6 September 2012 – 1 January 2013
Imperial War Museum (IWM London)
Lambeth Road
London SE1 6HZ
Opening times: Daily 10am – 6pm (Last admission 5.45pm)
Closed 6, 24, 25 and 26 December and from 2 January – July 2013
Admission: Adult £8, Concessions (student, senior) £6, Children (aged 15 and under) Free. Friends of IWM go free. Special prices are available for groups of ten or more: Adult £7.20, Concessions £5.40. To book group tickets please call the box office on +44 (0)20 7416 5000. Online booking.
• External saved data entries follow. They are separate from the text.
| Formula | Symmetry | Functional | Electron band mass [m0] |
|---|---|---|---|
| BaBr₂F₂Pb | P4mm | DFT-r2SCAN | 0.44 |
| HfMgO₆W | P4₂nm | DFT-r2SCAN | 2.30 |
| Ba(N₃)₂ (barium diazide) | P2₁/m | DFT-r2SCAN | 1.40 |
| NpS₆Sm₂Tl₂ | C2/m | r2SCAN+rVV10 | 4.20 |
| BBr₃P₄S₃ | P2₁/m | r2SCAN+rVV10 | 2.70 |
| CdLi₂Se₄Zr | P2/m | DFT-r2SCAN | 0.54 |
| AsMgO₆Sb | P3̄1c | DFT-r2SCAN | 0.36 |
| As₂O₆SnTl₂ | P3̄m1 | r2SCAN+rVV10 | 0.71 |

Simulation summary

Crystal  Space group  System  Functional  Remark  Energy of substitution [eV]
CdMgBr2I2  Pmm2, orthorhombic  Se_I (next to 2 Cd), site fraction 1/8  PBE+D3(BJ)  -  1.85
NbWSe4  P-6m2, hexagonal  Bi_W, site fraction 1/4  PET-OMAD-S (machine-learned potential)  doubtful: it includes the strain energy of another functional's geometry  4.03
TaS2  -  Sc_Ta in a sheet, in-plane biaxial strain ε = +4%, substitution fraction 1/12  DFT-PBE  -  -1.02
BaSrTi2O6  P4mm, tetragonal  P_O (site 2 of 4), site fraction 1/24  SevenNet-0 (machine-learned potential)  -  6.59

DFT results

At the HSE06 level, MnSiN₂ (Pna2₁) shows a cell volume per atom of 10.8 Å³/atom. Measurements on MnSiN2 (Pna21) find a volume of 10.89 Å³/atom (diffraction). At the r2SCAN level, K14Pb17O24 (P1) shows a cell volume per atom of 22.0 Å³/atom. According to r2SCAN+U, NiTeO₃ (R3̄) has a cell volume per atom of 15.2 Å³/atom. According to r2SCAN, NbNi₄Bi (P4/nmm) has a cell volume per atom of 15.4 Å³/atom. According to r2SCAN, ordered TlMg₆Cd₂In₀.₅Al₀.₅Se₉ (P1) has a cell volume per atom of 27.3 Å³/atom. At the r2SCAN level, Ni₃Nb₇O₂₀ (Cm) shows a cell volume per atom of 11.3 Å³/atom. According to r2SCAN, Y7CdF23 (Pm) has a cell volume per atom of 12.5 Å³/atom. At the r2SCAN level, Ag5In2O6 (P-31m) shows a cell volume per atom of 14.2 Å³/atom.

First-principles data

When the (230) face of ZnBe₃Te₄ (zinc beryllium telluride) (Pmn2₁) is calculated with DFT-r2SCAN, the valence band maximum below the vacuum level is 5.55 eV.
When the (20-1) face of Zn₄In₃GaAs₄Te₄ (P1) is calculated with r2SCAN+rVV10, the E_surf is 0.59 J/m2.
When Cr3Be3C (Fd-3m) is calculated with DFT-r2SCAN, the ρ is 4.85 g/cc, the formation energy with respect to competing phases is 76 meV/atom, the cohesive energy (E_coh) is 4.31 eV/atom and the electronic DOS g(EF) is 0.27 per eV per atom.
When Nd4SnBiON (Pmn21) is calculated with SCAN, the ρ is 7.04 g/cc and the electronic DOS g(EF) is 0.17 per eV per atom.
Computed values

* ScLaO₃ (space group Cmcm): a learned potential, on a structure that the potential relaxed and DFT didn't volume of the MLFF-optimized structure without DFT optimization 13.06 Å3/atom, energy of formation ΔEf from a machine-learned interatomic potential at the geometry optimized with that potential rather than DFT -3.818 eV atom⁻¹, ML-potential decomposition energy (negative if stable, structure relaxed by the potential and not by DFT) 115 meV atom⁻¹; vs observed: ScLaO3 (Pnma): volume = 13.31 Å³/atom (diffraction)
* InTl₃Cl₄ (space group R3m): HSE06 calculated smallest direct gap 1.92 eV
* MnO₂ (space group Cmmm): r2SCAN+U (remark: the magnetic order is undecided) largest atom-resolved magnetic moment 2.73 μB, magnetisation μ0M 0.05 T, absolute spin polarisation at the Fermi level 100 %, magnetic energy difference ΔE = E_other − EFM (lowest-energy other order) -6 meV per magnetic atom; vs observed: MnO2 (rutile, P42/mnm): ordered moment = 2.34 μB (for Mn, neutron scattering)
* CoMnF6 (space group R-3): HSE06 magnetic moment per atom 0.75 μB/atom
* WScGdO₆ (space group Pna2₁): PBE0 calculated smallest direct gap 5.74 eV, density 7.22 g/cm3
* PdPbCs₂Br₆ (space group Fm-3m): r2SCAN+rVV10 heat of formation -1.27 eV atom⁻¹
* CaEuAuN (space group Cmcm): r2SCAN volume per atom 20.4 Å3/atom
* beta-Ni₂P₂O₇: r2SCAN+U largest atom-resolved magnetic moment 1.74 μB, magnetisation μ0M 0.00 T, magnetic energy difference ΔE = E_other − EFM (lowest-energy other order) -2 meV per magnetic atom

Simulation summary

| Formula | Space group | Functional | Relative energy vs. I-42d ordering [meV per atom] |
|---|---|---|---|
| AgInSe2 | Amm2 | PBEsol | 71.03 |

For further information: 020 7416 5000 / mail@iwm.org.uk
Cecil Beaton maybe renowed as one of Britain’s most celebrated photographers and designers, who is primarily known for his glamorous fashion and celebrity/royalty photographs, but little is known about Beaton’s most powerful photographs of life during the second world war, where he managed to capture over 7,000 pictures between 1940-45 in Britain as well as China and Africa. The Imperial War Museum has now put on an exceptional exhibition running until the 1st of January displaying a wide number of photographs from this important era in Beaton’s career.
Only recently were the 120 photographs by Cecil Beaton during the Second World War had been uncovered in London in the Imperial War Museum’s Photograph Archive. Although the photos entered the collection in 1948 when the Ministry of Information’s photography archive was transferred to the museum, they remained unattributed until now. Several of the images, including those of children bedding down in an air raid shelter and the legendary Royal Air Force fighter pilot Neville Duke posing in front of his airplane, are featured in the exhibition.
Hilary Roberts the head of curator of the museum’s photography archive says, “Every official wartime photograph had to go through the ministry’s censorship board and the ministry kept copies of all of the photos in what was to become known as its censorship library.” The ministry had filed the photos by subject matter, not by photographer, so the images had remained unattributed to Beaton until Roberts came across them while conducting research for the exhibition. “Beaton’s later photographs were credited to him but those taken when he was first made an official war photographer in 1940 weren’t,” Roberts says. The style of the photographs and the fact that they were printed on the type of photographic paper favoured by Beaton convinced Roberts that they were by Beaton. “The photos of London during the Blitz were a particularly delightful find.”
In July 1940 he was commissioned by the Ministry of Information to cover the war; Beaton consequently became the longest serving high-profile photographer to cover the Second World War. He travelled to many corners of the world, travelling throughout Britain, the Middle East, India, China and Burma and captured a world that was drastically changing. In later years, Beaton attributed his war photographs as his single most important body of photographic work. Through his photographs, drawings and books as well as his work in theatre and film, this exhibition tells in great depth the story of how the iconic fashion and celebrity photographer transformed into a committed war photographer, showing a personal turning point in Beaton’s career.